U.S. 'very happy' about Napolitano says Kerry

Brussels, April 23 - The United States is "very happy" that Giorgio Napolitano has been re-elected Italian president to usher in a new government after two months of post-election stalemate, Secretary of State John Kerry said Tuesday. "We are very happy," Kerry told journalists about Napolitano, the first president to be re-elected. "I'm enthusiastic, he's an extraordinary leader," he said. Napolitano is expected to grant a fresh government-formation mandate late Friday after reading the riot act to parties during his second inaugural address to parliament Monday, scolding them for failing to form a government to pass much-needed reforms. The 87-year-old Naples-born Napolitano became Italy's first ex-Communist president when he was elected as the country's 11th head of State in 2006. At first his election was met with skepticism from the centre right, but his measured, balanced style and incisive action in periods of crisis earned him the respect of politicians of all stripes, and increasing acclaim outside Italy too. He won international praise for the way he used his limited powers to good effect to help give life to outgoing Premier Mario Monti's emergency government of unelected technocrats in November 2011 after Silvio Berlusconi was forced to resign as prime minister because of the country's financial crisis. Napolitano's early transatlantic ties were forged during his years as the once-powerful Italian Communist Party's (PCI) leading moderate, when he pushed an increasingly pro-US and pro-European line.
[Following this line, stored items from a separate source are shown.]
Simulation summary

[Stillinger-Weber (force field)] orthorhombic Zn₄HgCdS₂Te₄ [C222]: average volume per atom = 26.9 Å^3/atom
[PBEsol+D3] C3BrN [P21/m] (remark: doubtful): reciprocal of the direction-averaged inverse hole effective mass = 1.084 m0
[PET-MAD-S 1.6 (machine-learned potential)] chalcopyrite copper indium diselenide [I-42d], +1.6% uniaxial strain along [110], other dimensions held: E_strain = 1.804 meV/atom, uniaxial stress (tension positive) = 1.441 GPa
[LDA] rhombohedral LaH₂I [R-3m]: conduction-band effective mass = 1.78 m0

1. K2ZnSi2O6 (C222_1): DFT-r2SCAN heat of formation -2.58 eV per atom
2. Nb4BeAs (P4/mcc): DFT-r2SCAN heat of formation -0.37 eV per atom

{"compound": "CoNiCuIn", "space_group": "Pmmm, #47", "method": "DFT (PBEsol)", "remark": "doubtful: the cell and its end members may not have kept one structure", "excess enthalpy over a mechanical mixture of P4/mmm Ni2CuIn and P4/mmm Co2CuIn [meV atom⁻¹]": 20.32}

Calculated properties

With HSE06 on r2SCAN geometries, we obtain for a Ga atom (bonded to 4 O; 3.03 Å from the defect) at interstitial H (charge +1; as a hydroxyl; nearest metals Ga at 2.3 Å, In at 2.5 Å, Ga at 2.5 Å, Zn at 2.6 Å and Ga at 2.7 Å) in amorphous InGaZnO4 (cooled at 270 K/ps) (remark: such values missed their lab check; a learned potential made the glass) a C_Q(⁷¹Ga) of -26.2 MHz.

Computed values

Formula  System  Method  Remark  Result
an isolated pair of neutral Fe and Bi atoms  lowest electronic state found, relative to the separate atoms  scalar-relativistic Hartree-Fock  not checked against measurements; lacks spin-orbit coupling, which matters here  interaction energy (1.6 Å apart) 19.67 eV; interaction energy (1.8 Å apart) 9.153 eV; interaction energy (2 Å apart) 4.282 eV; interaction energy (2.2 Å apart) 2.052 eV; interaction energy (2.4 Å apart) 0.800 eV
pair of neutral Ar and Hg atoms in vacuum  lowest-energy state found, with respect to the isolated atoms  scalar-relativistic PBE0  not checked against measurements  interaction energy (2.2 Å apart) 2.423 eV; interaction energy (2.4 Å apart) 1.314 eV; interaction energy (2.6 Å apart) 0.710 eV; interaction energy (2.8 Å apart) 0.378 eV; interaction energy (3 Å apart) 0.196 eV; interaction energy (3.25 Å apart) 0.080 eV
pair of neutral Be and Y atoms in vacuum  lowest-energy state found, with respect to the isolated atoms  scalar-relativistic CCSD(T)  not checked against measurements  interaction energy (0.35 Å apart) 981.0 eV; interaction energy (0.4 Å apart) 702.1 eV; interaction energy (0.45 Å apart) 511.7 eV; interaction energy (0.5 Å apart) 381.0 eV; interaction energy (0.6 Å apart) 225.3 eV; interaction energy (0.7 Å apart) 142.4 eV
an isolated pair of neutral Li and N atoms  lowest electronic state found, relative to the separate atoms  scalar-relativistic MP2  not checked against measurements  interaction energy (0.05 Å apart) 4502.7 eV; interaction energy (0.07 Å apart) 2905.3 eV; interaction energy (0.1 Å apart) 1772.9 eV; interaction energy (0.125 Å apart) 1274.7 eV; interaction energy (0.15 Å apart) 956.2 eV; interaction energy (0.2 Å apart) 577.7 eV
pair of neutral Be and Cr atoms in vacuum  lowest-energy state found, with respect to the isolated atoms  scalar-relativistic ωB97M-V  not checked against measurements  interaction energy (0.07 Å apart) 12038.7 eV; interaction energy (0.1 Å apart) 7094.2 eV; interaction energy (0.125 Å apart) 4986.7 eV; interaction energy (0.15 Å apart) 3682.4 eV; interaction energy (0.2 Å apart) 2178.0 eV; interaction energy (0.25 Å apart) 1366.9 eV
pair of neutral Cu and Nb atoms in vacuum  lowest-energy state found, with respect to the isolated atoms  scalar-relativistic PBE0  not checked against measurements  interaction energy (2.2 Å apart) -1.274 eV
pair of neutral Ca and Tc atoms in vacuum  lowest-energy state found, with respect to the isolated atoms  scalar-relativistic Hartree-Fock  not checked against measurements  interaction energy (2 Å apart) 4.059 eV; interaction energy (2.2 Å apart) 2.903 eV
pair of neutral Ar and Ti atoms in vacuum  lowest-energy state found, with respect to the isolated atoms  scalar-relativistic Hartree-Fock  not checked against measurements  interaction energy (1.8 Å apart) 6.038 eV; interaction energy (2 Å apart) 3.203 eV; interaction energy (2.2 Å apart) 1.848 eV; interaction energy (2.4 Å apart) 1.180 eV; interaction energy (2.6 Å apart) 0.816 eV; interaction energy (2.8 Å apart) 0.587 eV
Rb–Rb pair (neutral atoms, isolated)  lowest-energy state found, with respect to the isolated atoms  scalar-relativistic r²SCAN  not checked against measurements  interaction energy (0.7 Å apart) 691.3 eV; interaction energy (0.8 Å apart) 437.2 eV; interaction energy (0.9 Å apart) 291.5 eV; interaction energy (1 Å apart) 199.7 eV; interaction energy (1.1 Å apart) 139.2 eV; interaction energy (1.2 Å apart) 98.80 eV
an isolated pair of neutral Tl and Pb atoms  lowest electronic state found, relative to the separate atoms  scalar-relativistic PBE0  not checked against measurements  interaction energy (1 Å apart) 429.1 eV; interaction energy (1.1 Å apart) 275.9 eV
pair of neutral V and Ru atoms in vacuum  lowest-energy state found, with respect to the isolated atoms  scalar-relativistic MP2  not checked against measurements; less sure, as one determinant describes the pair poorly  interaction energy (1.8 Å apart) -3.761 eV
an isolated pair of neutral Ne and Si atoms  lowest electronic state found, relative to the separate atoms  scalar-relativistic Hartree-Fock  not checked against measurements  interaction energy (2.4 Å apart) 0.258 eV; interaction energy (2.6 Å apart) 0.139 eV; interaction energy (2.8 Å apart) 0.073 eV
pair of neutral Al and Se atoms in vacuum  lowest-energy state found, with respect to the isolated atoms  scalar-relativistic ωB97M-V  not checked against measurements  interaction energy (2 Å apart) -3.339 eV
an isolated pair of neutral Cr and Xe atoms  lowest electronic state found, relative to the separate atoms  scalar-relativistic r²SCAN  not checked against measurements  interaction energy (0.7 Å apart) 652.8 eV; interaction energy (0.8 Å apart) 410.7 eV; interaction energy (0.9 Å apart) 269.0 eV; interaction energy (1 Å apart) 177.8 eV; interaction energy (1.1 Å apart) 117.2 eV; interaction energy (1.2 Å apart) 79.26 eV
pair of neutral O and Sb atoms in vacuum  lowest-energy state found, with respect to the isolated atoms  scalar-relativistic LDA  not checked against measurements  interaction energy (0.2 Å apart) 7586.8 eV; interaction energy (0.25 Å apart) 4678.1 eV; interaction energy (0.3 Å apart) 3069.1 eV; interaction energy (0.35 Å apart) 2129.9 eV; interaction energy (0.4 Å apart) 1536.7 eV; interaction energy (0.45 Å apart) 1124.3 eV
pair of neutral C and K atoms in vacuum  lowest-energy state found, with respect to the isolated atoms  scalar-relativistic Hartree-Fock  not checked against measurements  interaction energy (1.4 Å apart) 7.667 eV; interaction energy (1.5 Å apart) 5.936 eV; interaction energy (1.6 Å apart) 4.584 eV; interaction energy (1.8 Å apart) 1.886 eV; interaction energy (2 Å apart) 0.010 eV; interaction energy (2.2 Å apart) -0.961 eV
an isolated pair of neutral Ru and Au atoms  lowest electronic state found, relative to the separate atoms  scalar-relativistic PBE0  not checked against measurements  interaction energy (1.5 Å apart) 26.55 eV; interaction energy (1.6 Å apart) 16.60 eV; interaction energy (1.8 Å apart) 5.788 eV; interaction energy (2 Å apart) 0.793 eV; interaction energy (2.2 Å apart) -1.288 eV; interaction energy (2.4 Å apart) -1.974 eV
pair of neutral Cr and Au atoms in vacuum  lowest-energy state found, with respect to the isolated atoms  scalar-relativistic LDA  not checked against measurements  interaction energy (0.7 Å apart) 730.6 eV; interaction energy (0.8 Å apart) 420.6 eV; interaction energy (0.9 Å apart) 251.3 eV; interaction energy (1 Å apart) 154.0 eV; interaction energy (1.1 Å apart) 95.84 eV; interaction energy (1.2 Å apart) 60.54 eV
an isolated pair of neutral Na and S atoms  lowest electronic state found, relative to the separate atoms  scalar-relativistic MP2  not checked against measurements  interaction energy (1.5 Å apart) 6.143 eV; interaction energy (1.6 Å apart) 3.579 eV; interaction energy (1.8 Å apart) 0.370 eV; interaction energy (2 Å apart) -1.270 eV; interaction energy (2.2 Å apart) -2.163 eV
pair of neutral Mn and Tc atoms in vacuum  lowest-energy state found, with respect to the isolated atoms  scalar-relativistic PBE0  not checked against measurements  interaction energy (0.25 Å apart) 10921.4 eV; interaction energy (0.3 Å apart) 7114.5 eV; interaction energy (0.35 Å apart) 4751.9 eV; interaction energy (0.4 Å apart) 3312.9 eV; interaction energy (0.45 Å apart) 2371.4 eV; interaction energy (0.5 Å apart) 1735.4 eV
pair of neutral Zn and Y atoms in vacuum  lowest-energy state found, with respect to the isolated atoms  scalar-relativistic LDA  not checked against measurements  interaction energy (0.6 Å apart) 1035.5 eV; interaction energy (0.7 Å apart) 566.1 eV; interaction energy (0.8 Å apart) 326.6 eV; interaction energy (0.9 Å apart) 199.2 eV; interaction energy (1 Å apart) 126.4 eV; interaction energy (1.1 Å apart) 82.00 eV
pair of neutral Si and Cs atoms in vacuum  lowest-energy state found, with respect to the isolated atoms  scalar-relativistic Hartree-Fock  not checked against measurements  interaction energy (1.2 Å apart) 79.16 eV; interaction energy (1.3 Å apart) 56.33 eV; interaction energy (1.4 Å apart) 39.84 eV; interaction energy (1.5 Å apart) 28.11 eV; interaction energy (1.6 Å apart) 19.87 eV; interaction energy (1.8 Å apart) 10.16 eV
pair of neutral In and Te atoms in vacuum  lowest-energy state found, with respect to the isolated atoms  scalar-relativistic Hartree-Fock  not checked against measurements  interaction energy (1.4 Å apart) 53.44 eV; interaction energy (1.5 Å apart) 35.56 eV; interaction energy (1.6 Å apart) 23.59 eV; interaction energy (1.8 Å apart) 9.794 eV; interaction energy (2 Å apart) 3.230 eV; interaction energy (2.2 Å apart) 0.259 eV
an isolated pair of neutral Cu and Sb atoms  lowest electronic state found, relative to the separate atoms  scalar-relativistic PBE0  not checked against measurements  interaction energy (2.2 Å apart) -1.691 eV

In 1978 Napolitano became the first PCI representative to receive a visa to the United States, where he toured the country's most prestigious universities and won a sympathetic hearing also by virtue of his excellent English. He later became the shadow foreign minister of the PCI and its post-communist heir the Left Democrat Party. In 1943 his English was already good enough for him to act as an interpreter when Allied forces entered Naples.